Exercise aim -
Decide whether each statement below agrees with the review thread on Thermos and kernel versions. Reply yes or no for each, and quote word for word the part of the thread that settles it.
1. The kernel shipping with Ubuntu 14.04 is supported until April 2017.
2. Docker requires a Linux kernel of at least version 3.10.
3. Stephan Erb proposed wrapping the entire method in process_util.py in a try-catch block.

Excerpt -
Content starts
> On Nov. 4, 2016, 9:03 a.m., Stephan Erb wrote:
> > RELEASE-NOTES.md, line 13
> > <https://reviews.apache.org/r/53418/diff/4/?file=1553877#file1553877line13>
> >
> >     This should be elaborated a little bit more. It is confusing as Thermos 
> > processes have a `daemon` property.

Good catch, I have updated it to have more detail.


> On Nov. 4, 2016, 9:03 a.m., Stephan Erb wrote:
> > src/main/python/apache/thermos/common/process_util.py, lines 50-74
> > <https://reviews.apache.org/r/53418/diff/4/?file=1553878#file1553878line50>
> >
> >     I would propose to wrap that entire method in a try-catch block so that 
> > this method is effectively no-throw. The advantages:
> >     
> >     * Thermos will still work on Kernels older than 3.4 (even though those 
> > would still be affected by the bug you have reported).
> >     * We minimize the risk of crashes due to bugs in this low level code.
> >     * We can provide propper logging here, as we have the necessary context 
> > to explain what is going on and that it is safe to continue.

I've thought about this a lot, but kernel 3.4 was released in 2012: 
https://kernelnewbies.org/Linux_3.4

If folks are running a kernel older than that and running Mesos, I would be 
very surprised. For reference here are the kernels shipping with some very old 
currently supported distros:
- Ubuntu 12.04 - Kernel 3.2 supported until April 2017
- Ubuntu 14.04 - Kernel 3.13 supported until April 2019
- CentOS/Red Hat 6 - Kernel Version 2.6.32. Released in 2010, supported until 
May 2017
- CentOS/Red Hat 7 - Kernel Version 3.10. Released in 2014, supported until 2020

Here are the support policies of related projects:
- Mesos (from https://mesos.apache.org/gettingstarted/ ): "For full support of 
process isolation under Linux a recent kernel >=3.10 is required."
- Docker (from https://docs.docker.com/engine/installation/binaries/ ): "A 3.10 
Linux kernel is the minimum requirement for Docker."

If you feel very strongly about this, please file a JIRA and we can discuss 
this in a follow up review before 0.17.0 is released. I don't strongly oppose 
this, but it seems like we are bending backwards to support a case that won't 
exist.


> On Nov. 4, 2016, 9:03 a.m., Stephan Erb wrote:
> > RELEASE-NOTES.md, line 14
> > <https://reviews.apache.org/r/53418/diff/4/?file=1553877#file1553877line14>
> >
> >     We should try to make that optional. See below for details.

Dropped per my argument below.


> On Nov. 4, 2016, 9:03 a.m., Stephan Erb wrote:
> > src/main/python/apache/thermos/core/process.py, lines 288-297
> > <https://reviews.apache.org/r/53418/diff/4/?file=1553880#file1553880line288>
> >
> >     As mentioned above, I would propose to do the error handling in 
> > `setup_child_subreaping` directly.
> 
> Joshua Cohen wrote:
>     I think this try/except is generally useful. It's something I've been 
> meaning to add for awhile, as I ran into the scenario frequenly while working 
> on filesystem isolation where the fork would fail and the task would go lost.
Content ends
Extracted information -
Content starts
Machine-learning estimates for known or invented materials

Task: estimate the ML-r2SCAN+rVV10 result for P-31m BaSb2O6(10-11) on a R3m GeTe(11-20) substrate (remark: this method failed a lab check).
Answer: work of separation per unit area 0.7 J m⁻²

Task: estimate the ML-r2SCAN+rVV10 with HSE06 band edges result for Fm-3m Ag(110) on a P4/mmm K2PdCl4(001) substrate (remark: this method failed a lab check).
Answer: electron Schottky barrier 0.6 eV

Task: estimate the ML-HSE06 result for the Mg3Cu2GeO6 (001) surface (space group C2/m) (from the bulk band edges).
Answer: ionisation energy 5.0 eV

Q: What does ML-r2SCAN+rVV10 give for the LiGaO2(100)–Al(001) interface (remark: this method failed a lab check)?
A: The interface separation energy is 2.0 J m⁻².

Q: What does ML-r2SCAN give for Si0.75H0.25 glass (density 2.107 g/cm³) (remark: a learned potential made the glass)?
A: The static dielectric constant is 13.

Q: What does ML-r2SCAN with HSE06 band edges give for V2Ga5/SiGe(110) (remark: this method failed a lab check)?
A: The electron Schottky barrier is 0.7 eV.

Q: What does ML-HSE06 give for CdTeO2F2 (space group P2/c)?
A: The estimated band-gap energy is 4.9 eV.

Q: What does ML-HSE06 give for the PdCa5O6 (100) surface (space group C2/m) (from the bulk band edges)?
A: The ionisation energy is 4.5 eV.

Q: What does ML-r2SCAN give for the AuMn2Ge (111) surface (space group P4/mmm)?
A: The workfunction is 4.4 eV.

Task: estimate the ML-r2SCAN result for Al3Au on amorphous HfO2 (remark: a learned potential made the glass).
Answer: unrelaxed work of adhesion 2.1 J m⁻²

Q: What does ML-r2SCAN+rVV10 give for Fm-3m Cu(100) on Cmcm Ca3VN3(001) (remark: this method failed a lab check)?
A: The work of separation per unit area is 1.7 J m⁻².

Task: estimate the ML-r2SCAN result for ScPt/ZnO(0001).
Answer: interfacial energy -3.5 J m⁻²

Q: What does ML-r2SCAN give for Tc2NbCo (space group Fm-3m)?
A: The modulus of rigidity is 89 GPa.

Task: estimate the ML-HSE06 result for interstitial H in SrTiSiO5 (space group C2/c) (remark: further charges may be stable).
Answer: (+1/0) donor level above the valence band 3.9 eV

Q: What does ML-r2SCAN give for Pt9AlScZrCa3 (space group Cmmm)?
A: The modulus of rigidity is 56 GPa.

Task: estimate the ML-r2SCAN+rVV10 with HSE06 band edges result for Fm-3m Ag(100) on a P-3m1 MgAl2C2(10-11) substrate (remark: this method failed a lab check).
Answer: electron Schottky barrier 1.7 eV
Content ends
Task answer -
1. No: "Ubuntu 14.04 - Kernel 3.13 supported until April 2019"
2. Yes: "A 3.10 Linux kernel is the minimum requirement for Docker."
3. Yes: "I would propose to wrap that entire method in a try-catch block"